> _TASK STATEMENT_
From the entries below, please gather each line containing the string "PBEsol".

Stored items
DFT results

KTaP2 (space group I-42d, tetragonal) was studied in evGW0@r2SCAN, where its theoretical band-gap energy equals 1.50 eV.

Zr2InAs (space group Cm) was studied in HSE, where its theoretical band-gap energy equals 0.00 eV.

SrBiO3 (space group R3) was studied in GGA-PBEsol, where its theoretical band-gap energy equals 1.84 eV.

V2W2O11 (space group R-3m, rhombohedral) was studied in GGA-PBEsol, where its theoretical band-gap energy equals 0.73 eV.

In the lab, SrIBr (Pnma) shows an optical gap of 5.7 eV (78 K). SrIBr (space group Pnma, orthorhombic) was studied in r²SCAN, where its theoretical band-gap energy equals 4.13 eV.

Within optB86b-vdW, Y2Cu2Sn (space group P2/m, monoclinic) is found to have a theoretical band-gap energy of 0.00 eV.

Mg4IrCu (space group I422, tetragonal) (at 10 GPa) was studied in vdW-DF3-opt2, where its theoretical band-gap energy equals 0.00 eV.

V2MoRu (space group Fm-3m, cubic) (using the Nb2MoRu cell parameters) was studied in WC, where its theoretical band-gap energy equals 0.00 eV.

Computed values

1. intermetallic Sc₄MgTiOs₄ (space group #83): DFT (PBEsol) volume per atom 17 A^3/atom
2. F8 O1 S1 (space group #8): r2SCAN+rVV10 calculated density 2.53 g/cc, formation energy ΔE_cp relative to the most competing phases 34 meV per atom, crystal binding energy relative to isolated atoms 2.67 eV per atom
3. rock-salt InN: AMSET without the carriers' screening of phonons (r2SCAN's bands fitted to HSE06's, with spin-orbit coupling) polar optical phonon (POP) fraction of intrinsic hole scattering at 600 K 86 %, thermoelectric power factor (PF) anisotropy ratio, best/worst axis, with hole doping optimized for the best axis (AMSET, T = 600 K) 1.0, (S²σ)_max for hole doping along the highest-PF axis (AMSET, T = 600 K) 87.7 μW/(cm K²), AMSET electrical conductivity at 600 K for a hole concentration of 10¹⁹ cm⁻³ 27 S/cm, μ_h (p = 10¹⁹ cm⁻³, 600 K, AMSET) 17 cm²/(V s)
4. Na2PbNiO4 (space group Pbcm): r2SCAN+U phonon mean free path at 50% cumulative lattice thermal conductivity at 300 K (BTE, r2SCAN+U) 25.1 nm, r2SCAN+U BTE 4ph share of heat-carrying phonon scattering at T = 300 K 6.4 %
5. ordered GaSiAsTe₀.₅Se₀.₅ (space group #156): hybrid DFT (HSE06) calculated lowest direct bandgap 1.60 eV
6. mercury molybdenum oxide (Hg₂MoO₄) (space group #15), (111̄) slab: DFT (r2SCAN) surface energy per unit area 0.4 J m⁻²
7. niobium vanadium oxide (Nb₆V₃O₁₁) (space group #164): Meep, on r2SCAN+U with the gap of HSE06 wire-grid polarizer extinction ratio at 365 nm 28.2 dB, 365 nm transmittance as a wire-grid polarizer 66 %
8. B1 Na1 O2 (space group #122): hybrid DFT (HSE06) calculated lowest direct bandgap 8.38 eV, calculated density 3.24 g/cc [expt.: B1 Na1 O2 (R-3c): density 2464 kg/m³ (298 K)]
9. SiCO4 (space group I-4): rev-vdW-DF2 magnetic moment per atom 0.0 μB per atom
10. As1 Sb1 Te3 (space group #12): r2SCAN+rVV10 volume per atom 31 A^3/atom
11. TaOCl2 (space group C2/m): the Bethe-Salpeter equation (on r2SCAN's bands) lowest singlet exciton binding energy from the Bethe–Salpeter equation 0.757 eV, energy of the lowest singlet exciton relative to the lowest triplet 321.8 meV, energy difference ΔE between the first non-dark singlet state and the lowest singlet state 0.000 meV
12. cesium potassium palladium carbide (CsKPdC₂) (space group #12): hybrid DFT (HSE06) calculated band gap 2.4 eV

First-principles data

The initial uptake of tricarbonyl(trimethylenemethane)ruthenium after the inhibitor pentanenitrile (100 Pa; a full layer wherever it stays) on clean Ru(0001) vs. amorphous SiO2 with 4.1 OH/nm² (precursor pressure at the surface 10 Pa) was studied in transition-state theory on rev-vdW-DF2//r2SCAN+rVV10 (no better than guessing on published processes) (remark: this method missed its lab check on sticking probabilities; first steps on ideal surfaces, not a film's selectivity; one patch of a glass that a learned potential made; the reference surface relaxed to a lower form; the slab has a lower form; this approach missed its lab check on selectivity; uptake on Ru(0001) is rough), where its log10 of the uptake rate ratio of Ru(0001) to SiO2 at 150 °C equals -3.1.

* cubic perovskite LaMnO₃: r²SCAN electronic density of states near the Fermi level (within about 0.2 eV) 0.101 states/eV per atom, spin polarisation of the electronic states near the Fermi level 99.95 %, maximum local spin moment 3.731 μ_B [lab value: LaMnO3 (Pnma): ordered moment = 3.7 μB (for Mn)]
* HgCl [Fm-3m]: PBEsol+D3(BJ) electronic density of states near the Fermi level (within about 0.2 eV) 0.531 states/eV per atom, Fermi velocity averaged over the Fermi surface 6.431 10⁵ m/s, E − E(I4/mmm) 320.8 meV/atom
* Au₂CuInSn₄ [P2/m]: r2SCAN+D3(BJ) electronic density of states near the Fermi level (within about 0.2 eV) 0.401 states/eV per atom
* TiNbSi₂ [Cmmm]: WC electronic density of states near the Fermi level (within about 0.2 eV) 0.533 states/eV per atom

> _RESPONSE_
SrBiO3 (space group R3) was studied in GGA-PBEsol, where its theoretical band-gap energy equals 1.84 eV.
V2W2O11 (space group R-3m, rhombohedral) was studied in GGA-PBEsol, where its theoretical band-gap energy equals 0.73 eV.
1. intermetallic Sc₄MgTiOs₄ (space group #83): DFT (PBEsol) volume per atom 17 A^3/atom
* HgCl [Fm-3m]: PBEsol+D3(BJ) electronic density of states near the Fermi level (within about 0.2 eV) 0.531 states/eV per atom, Fermi velocity averaged over the Fermi surface 6.431 10⁵ m/s, E − E(I4/mmm) 320.8 meV/atom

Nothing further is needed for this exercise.